TEXT UNDER STUDY:

As the incoming President and CEO of an almost 75-year-old Kansas City institution and its “first female leader,” the question I have been asked more than any other in the last year as I have prepared for my new role is what it means to me to be “the first.”
I have spent more time wondering what the right answer to this question is than I care to admit. In the end, I think it’s complicated. On one hand, I’d like to think that gender identity is one of my least relevant leadership qualifications. On the other, I can also recognize what it represents to be “the first female leader”: it represents a choice that was made to do something different than what had been done for the 75 years that came before.
And, I’d like to think that who I am – wholly and completely – informed that choice. That means that experiences tied to my gender identity like being a mother and growing up a girl and being the only woman around tables filled with men sometimes joined more traditional skills built from my background in the arts, fundraising and events to make who I am today and how I operate as a leader and the person they chose to run Kansas City’s oldest and largest arts organization and steward the legacy of a beloved civic landmark.
What does it mean to be a female leader then?
For me, I have always approached my career not as a path toward any one position or title, but rather as centered around the kind of relationship I want to have with my work. As a fundraiser, being an advocate for the arts was like breathing – natural and necessary. There came a time, however, when I decided that the only way to have the kind of relationship that I wanted to have with my work in the longer term was to be in a position to influence decisions that would inform the culture and mission I wanted to be a part of.
To get there, I did the things that always seemed so simple to me: I worked hard, I communicated well, I cared about my impact on both my work and the people within my professional sphere, and I assumed goodwill as often as possible with patience and conviction. I have never thought that I did anything particularly spectacular the way that I once assumed leaders had to in order to be knighted to their venerable positions; I just kept doing good, reliable, values-driven work. My favorite parenting tenant has always been “to model the behavior you want to see” and so that’s what I did, and that is what it means to me to be a leader.

TASK ITEM: According to the text under study, which favorite parenting principle does the incoming President and CEO quote? Please give only the quoted words.

SUPPLIED RECORDS:
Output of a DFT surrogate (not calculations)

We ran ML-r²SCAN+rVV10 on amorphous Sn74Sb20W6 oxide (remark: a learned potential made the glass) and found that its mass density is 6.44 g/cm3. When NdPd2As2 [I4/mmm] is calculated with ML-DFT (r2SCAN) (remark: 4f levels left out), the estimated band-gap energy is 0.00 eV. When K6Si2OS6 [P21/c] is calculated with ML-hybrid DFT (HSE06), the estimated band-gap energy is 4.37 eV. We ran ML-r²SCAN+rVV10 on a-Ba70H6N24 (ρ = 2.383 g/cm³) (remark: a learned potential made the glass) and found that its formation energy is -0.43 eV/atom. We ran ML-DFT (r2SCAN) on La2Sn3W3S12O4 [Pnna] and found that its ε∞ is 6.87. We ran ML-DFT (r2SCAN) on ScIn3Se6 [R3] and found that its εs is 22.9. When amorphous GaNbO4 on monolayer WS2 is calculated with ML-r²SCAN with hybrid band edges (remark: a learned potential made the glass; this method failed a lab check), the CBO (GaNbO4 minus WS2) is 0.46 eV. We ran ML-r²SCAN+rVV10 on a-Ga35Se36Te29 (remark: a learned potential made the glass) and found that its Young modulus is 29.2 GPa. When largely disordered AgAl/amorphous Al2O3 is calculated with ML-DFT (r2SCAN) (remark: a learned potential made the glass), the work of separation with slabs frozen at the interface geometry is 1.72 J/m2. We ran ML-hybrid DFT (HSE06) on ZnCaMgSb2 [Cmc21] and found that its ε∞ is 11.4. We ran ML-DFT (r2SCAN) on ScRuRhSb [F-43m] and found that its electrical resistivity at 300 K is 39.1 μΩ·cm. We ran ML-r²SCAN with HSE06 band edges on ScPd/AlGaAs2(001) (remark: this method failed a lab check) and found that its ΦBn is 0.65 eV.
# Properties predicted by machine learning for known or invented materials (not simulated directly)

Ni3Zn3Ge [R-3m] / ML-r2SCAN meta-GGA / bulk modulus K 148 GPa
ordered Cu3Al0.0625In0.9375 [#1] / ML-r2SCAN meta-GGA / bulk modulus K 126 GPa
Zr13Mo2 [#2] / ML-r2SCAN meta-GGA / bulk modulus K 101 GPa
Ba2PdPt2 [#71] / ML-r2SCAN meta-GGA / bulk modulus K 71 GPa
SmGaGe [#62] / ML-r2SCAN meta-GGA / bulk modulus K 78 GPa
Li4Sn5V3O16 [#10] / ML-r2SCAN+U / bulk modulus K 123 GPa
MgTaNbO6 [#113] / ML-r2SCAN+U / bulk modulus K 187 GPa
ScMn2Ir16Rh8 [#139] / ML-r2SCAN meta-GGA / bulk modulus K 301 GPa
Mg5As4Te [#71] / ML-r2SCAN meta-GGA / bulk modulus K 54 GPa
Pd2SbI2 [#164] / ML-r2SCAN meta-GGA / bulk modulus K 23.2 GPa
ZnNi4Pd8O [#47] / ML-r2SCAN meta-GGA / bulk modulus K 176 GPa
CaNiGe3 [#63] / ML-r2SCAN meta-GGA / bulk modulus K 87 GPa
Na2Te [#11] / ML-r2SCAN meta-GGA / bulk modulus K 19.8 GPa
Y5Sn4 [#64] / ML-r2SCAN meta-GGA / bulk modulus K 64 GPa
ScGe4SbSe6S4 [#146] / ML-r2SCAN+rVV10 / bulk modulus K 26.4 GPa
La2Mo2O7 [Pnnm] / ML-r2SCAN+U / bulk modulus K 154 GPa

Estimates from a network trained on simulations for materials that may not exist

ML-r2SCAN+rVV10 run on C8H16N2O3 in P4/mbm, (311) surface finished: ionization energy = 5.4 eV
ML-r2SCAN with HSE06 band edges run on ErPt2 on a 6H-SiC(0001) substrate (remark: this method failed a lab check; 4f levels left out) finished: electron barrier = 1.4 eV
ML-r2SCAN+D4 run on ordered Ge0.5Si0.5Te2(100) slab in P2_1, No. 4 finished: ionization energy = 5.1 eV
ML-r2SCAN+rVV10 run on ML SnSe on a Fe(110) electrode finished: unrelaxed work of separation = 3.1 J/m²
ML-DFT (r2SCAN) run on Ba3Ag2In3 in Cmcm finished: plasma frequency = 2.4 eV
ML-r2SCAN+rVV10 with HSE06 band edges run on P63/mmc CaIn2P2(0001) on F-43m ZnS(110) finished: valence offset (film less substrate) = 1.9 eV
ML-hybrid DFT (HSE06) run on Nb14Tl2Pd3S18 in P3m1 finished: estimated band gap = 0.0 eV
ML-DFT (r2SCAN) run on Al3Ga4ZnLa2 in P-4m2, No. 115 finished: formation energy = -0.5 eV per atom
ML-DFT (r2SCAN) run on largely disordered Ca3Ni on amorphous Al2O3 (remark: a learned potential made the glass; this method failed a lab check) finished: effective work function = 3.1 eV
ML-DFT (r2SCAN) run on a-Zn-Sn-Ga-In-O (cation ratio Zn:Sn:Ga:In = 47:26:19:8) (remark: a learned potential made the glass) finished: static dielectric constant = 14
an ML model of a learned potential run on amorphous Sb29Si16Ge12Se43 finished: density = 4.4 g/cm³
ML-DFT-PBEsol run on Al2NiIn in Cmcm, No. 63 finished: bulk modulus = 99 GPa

---

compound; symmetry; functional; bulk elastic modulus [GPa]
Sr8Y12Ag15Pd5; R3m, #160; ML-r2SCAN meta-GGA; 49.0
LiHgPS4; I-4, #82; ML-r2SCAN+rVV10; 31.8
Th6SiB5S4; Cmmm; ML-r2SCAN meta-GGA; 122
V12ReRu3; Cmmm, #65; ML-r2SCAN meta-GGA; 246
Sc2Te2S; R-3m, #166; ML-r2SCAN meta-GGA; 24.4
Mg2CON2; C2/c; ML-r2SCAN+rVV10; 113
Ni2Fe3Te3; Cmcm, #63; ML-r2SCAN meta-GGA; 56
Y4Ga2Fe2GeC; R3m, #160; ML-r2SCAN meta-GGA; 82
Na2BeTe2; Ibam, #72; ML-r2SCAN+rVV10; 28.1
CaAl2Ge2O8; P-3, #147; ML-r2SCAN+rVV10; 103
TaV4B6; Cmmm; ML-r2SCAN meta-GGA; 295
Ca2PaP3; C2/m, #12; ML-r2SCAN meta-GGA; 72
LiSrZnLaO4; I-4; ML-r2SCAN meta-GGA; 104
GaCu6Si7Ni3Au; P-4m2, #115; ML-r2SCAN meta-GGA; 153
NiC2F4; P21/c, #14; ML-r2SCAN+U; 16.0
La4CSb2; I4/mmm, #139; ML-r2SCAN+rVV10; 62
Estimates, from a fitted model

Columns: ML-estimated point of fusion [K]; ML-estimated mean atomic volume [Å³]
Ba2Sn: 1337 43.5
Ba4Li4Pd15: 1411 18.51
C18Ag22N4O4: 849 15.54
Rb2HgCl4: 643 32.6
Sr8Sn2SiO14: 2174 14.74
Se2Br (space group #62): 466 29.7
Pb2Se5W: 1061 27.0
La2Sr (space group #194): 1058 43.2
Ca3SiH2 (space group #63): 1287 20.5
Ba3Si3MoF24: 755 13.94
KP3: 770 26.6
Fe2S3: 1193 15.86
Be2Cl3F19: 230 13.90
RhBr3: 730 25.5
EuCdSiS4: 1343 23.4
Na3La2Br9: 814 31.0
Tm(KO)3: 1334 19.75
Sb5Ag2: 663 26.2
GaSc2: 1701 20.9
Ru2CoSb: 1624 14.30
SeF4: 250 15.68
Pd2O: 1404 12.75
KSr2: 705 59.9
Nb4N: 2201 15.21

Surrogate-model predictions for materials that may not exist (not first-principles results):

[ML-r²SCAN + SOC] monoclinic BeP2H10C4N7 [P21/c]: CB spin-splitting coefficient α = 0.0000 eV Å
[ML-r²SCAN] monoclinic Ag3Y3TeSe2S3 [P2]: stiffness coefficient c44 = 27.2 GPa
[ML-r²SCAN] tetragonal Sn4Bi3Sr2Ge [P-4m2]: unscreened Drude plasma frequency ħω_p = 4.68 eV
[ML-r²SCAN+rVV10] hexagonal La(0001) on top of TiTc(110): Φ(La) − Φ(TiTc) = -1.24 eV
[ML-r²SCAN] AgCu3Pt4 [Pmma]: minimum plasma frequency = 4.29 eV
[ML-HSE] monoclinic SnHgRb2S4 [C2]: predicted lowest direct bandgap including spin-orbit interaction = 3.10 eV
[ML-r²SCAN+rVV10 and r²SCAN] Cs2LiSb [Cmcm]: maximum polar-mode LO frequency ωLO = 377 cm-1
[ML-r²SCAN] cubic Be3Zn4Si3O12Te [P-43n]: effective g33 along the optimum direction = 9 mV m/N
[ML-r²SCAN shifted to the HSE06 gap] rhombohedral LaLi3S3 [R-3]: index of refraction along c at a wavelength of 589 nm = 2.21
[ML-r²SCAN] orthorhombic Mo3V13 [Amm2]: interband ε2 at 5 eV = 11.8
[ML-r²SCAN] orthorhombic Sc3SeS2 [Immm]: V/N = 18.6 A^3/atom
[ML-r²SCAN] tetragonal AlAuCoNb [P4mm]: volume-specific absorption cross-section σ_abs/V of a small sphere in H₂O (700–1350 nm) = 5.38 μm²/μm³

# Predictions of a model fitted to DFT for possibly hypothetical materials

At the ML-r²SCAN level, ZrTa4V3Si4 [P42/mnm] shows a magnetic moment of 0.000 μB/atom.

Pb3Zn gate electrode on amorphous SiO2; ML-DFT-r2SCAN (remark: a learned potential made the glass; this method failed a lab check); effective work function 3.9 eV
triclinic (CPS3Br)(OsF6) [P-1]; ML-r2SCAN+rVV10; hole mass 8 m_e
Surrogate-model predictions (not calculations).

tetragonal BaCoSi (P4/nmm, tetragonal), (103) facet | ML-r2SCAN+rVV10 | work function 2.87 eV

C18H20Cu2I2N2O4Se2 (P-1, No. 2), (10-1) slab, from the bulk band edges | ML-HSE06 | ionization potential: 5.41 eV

...

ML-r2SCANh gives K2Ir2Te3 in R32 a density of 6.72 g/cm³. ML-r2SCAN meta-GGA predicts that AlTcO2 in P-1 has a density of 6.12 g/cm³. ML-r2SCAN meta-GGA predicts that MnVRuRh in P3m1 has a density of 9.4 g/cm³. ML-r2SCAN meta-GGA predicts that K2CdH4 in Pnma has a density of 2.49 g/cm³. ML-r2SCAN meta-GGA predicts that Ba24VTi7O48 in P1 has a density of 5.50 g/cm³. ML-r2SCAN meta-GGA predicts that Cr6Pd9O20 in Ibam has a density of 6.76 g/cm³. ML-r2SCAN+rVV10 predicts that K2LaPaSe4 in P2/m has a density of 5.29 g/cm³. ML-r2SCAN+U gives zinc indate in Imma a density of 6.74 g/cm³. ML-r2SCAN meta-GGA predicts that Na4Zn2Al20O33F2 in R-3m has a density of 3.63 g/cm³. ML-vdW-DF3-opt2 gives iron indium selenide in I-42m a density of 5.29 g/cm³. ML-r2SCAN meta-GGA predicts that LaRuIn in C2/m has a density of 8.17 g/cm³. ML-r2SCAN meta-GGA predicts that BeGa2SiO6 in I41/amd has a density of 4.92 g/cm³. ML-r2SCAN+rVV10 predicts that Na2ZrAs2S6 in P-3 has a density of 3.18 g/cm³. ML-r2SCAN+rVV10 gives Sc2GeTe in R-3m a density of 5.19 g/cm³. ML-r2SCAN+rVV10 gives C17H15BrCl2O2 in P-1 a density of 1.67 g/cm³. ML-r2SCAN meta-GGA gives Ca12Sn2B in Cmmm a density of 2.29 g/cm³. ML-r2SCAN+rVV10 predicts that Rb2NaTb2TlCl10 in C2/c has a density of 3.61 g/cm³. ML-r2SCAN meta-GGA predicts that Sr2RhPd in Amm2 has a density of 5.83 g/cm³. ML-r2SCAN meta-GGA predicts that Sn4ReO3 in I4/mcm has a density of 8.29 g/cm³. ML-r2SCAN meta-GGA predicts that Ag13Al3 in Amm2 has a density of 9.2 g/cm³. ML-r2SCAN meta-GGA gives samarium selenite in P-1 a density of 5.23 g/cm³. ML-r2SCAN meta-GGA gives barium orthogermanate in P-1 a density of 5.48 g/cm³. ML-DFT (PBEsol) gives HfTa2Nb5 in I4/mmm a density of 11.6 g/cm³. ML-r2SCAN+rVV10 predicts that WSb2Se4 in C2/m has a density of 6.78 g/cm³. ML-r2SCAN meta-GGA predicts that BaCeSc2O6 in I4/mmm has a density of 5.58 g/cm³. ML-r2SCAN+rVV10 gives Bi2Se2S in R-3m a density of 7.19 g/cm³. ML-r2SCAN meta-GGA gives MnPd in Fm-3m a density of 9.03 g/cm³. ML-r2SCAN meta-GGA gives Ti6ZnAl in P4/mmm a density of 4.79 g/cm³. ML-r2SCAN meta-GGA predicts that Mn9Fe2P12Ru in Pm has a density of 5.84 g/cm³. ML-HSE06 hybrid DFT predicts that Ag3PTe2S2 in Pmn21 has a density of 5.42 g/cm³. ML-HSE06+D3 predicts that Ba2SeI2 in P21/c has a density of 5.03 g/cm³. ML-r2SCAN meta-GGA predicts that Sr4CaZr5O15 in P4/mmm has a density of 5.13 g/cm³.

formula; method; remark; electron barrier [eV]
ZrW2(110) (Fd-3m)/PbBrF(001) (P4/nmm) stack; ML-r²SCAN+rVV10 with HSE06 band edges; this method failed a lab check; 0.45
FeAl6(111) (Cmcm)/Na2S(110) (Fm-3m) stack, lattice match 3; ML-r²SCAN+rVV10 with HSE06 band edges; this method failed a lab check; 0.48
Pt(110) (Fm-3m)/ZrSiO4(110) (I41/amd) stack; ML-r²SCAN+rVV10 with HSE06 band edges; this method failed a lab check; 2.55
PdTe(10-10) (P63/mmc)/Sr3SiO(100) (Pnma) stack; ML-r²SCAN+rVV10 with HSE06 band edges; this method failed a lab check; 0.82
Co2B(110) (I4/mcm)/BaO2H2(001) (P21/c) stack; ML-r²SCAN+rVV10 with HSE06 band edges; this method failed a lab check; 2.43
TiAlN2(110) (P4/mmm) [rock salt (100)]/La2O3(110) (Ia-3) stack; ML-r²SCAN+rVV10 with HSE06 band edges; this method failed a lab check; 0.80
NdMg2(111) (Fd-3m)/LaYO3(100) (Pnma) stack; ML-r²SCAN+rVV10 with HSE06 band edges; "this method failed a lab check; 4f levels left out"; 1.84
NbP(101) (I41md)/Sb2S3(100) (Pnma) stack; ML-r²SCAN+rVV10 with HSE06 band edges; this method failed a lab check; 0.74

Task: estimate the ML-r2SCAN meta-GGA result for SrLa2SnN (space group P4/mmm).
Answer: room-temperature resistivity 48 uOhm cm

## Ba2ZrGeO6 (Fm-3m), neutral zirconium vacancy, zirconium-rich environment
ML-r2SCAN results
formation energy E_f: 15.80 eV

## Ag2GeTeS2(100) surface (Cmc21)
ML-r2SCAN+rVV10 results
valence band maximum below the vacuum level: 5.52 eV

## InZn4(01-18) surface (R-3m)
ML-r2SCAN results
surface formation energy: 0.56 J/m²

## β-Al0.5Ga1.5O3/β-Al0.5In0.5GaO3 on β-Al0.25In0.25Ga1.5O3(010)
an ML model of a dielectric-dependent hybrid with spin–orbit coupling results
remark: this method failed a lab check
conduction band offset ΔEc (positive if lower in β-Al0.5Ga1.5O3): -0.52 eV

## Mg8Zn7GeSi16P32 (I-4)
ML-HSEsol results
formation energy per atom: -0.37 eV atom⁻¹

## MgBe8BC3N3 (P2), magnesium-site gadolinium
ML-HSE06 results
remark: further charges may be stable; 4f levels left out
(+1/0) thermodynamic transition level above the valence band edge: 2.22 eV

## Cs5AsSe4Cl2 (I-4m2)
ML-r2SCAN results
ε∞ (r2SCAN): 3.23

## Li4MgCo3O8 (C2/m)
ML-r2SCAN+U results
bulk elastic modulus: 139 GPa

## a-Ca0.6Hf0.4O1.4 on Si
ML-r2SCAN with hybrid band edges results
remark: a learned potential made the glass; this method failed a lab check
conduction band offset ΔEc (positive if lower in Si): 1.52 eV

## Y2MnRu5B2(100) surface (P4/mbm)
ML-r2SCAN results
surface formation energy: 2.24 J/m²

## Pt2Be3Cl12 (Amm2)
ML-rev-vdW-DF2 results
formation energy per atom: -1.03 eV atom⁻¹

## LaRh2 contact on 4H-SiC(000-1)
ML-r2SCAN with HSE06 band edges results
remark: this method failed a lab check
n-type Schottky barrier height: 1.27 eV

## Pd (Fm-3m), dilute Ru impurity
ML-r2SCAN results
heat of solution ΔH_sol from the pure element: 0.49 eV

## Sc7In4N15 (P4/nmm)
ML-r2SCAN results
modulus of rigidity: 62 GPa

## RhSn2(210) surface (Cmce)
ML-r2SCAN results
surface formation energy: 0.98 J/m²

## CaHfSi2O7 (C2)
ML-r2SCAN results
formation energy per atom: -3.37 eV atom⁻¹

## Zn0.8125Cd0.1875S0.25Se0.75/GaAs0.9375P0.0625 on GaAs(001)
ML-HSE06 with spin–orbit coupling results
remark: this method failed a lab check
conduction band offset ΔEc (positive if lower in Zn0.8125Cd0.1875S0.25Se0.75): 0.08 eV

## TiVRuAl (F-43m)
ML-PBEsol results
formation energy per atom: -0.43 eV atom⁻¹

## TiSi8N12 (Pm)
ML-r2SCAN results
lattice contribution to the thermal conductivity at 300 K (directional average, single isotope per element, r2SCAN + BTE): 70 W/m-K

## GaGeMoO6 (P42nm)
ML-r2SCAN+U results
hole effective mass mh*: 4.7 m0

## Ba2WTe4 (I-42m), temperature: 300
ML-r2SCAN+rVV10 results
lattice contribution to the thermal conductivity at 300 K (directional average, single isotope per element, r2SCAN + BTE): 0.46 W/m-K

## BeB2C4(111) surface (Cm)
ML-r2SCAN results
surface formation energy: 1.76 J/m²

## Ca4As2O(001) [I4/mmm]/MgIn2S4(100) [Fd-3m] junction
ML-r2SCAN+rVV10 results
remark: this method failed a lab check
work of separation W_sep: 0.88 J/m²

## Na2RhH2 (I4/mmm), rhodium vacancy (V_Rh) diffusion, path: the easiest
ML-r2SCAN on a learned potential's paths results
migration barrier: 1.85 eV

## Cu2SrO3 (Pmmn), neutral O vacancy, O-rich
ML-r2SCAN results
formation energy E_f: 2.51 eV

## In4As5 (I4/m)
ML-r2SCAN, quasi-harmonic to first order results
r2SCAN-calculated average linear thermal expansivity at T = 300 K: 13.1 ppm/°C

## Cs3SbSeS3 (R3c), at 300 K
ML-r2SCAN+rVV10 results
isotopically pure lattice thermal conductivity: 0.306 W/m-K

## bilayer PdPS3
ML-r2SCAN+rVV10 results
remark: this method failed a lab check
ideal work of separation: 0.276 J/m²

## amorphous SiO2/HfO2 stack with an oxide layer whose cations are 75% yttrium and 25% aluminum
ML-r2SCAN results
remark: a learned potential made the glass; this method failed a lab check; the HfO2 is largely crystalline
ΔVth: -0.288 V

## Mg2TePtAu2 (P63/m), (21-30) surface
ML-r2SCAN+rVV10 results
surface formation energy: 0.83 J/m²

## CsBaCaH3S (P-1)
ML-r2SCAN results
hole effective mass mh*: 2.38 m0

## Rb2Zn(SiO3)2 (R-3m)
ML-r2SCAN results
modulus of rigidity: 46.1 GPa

WRITTEN ANSWER: "to model the behavior you want to see"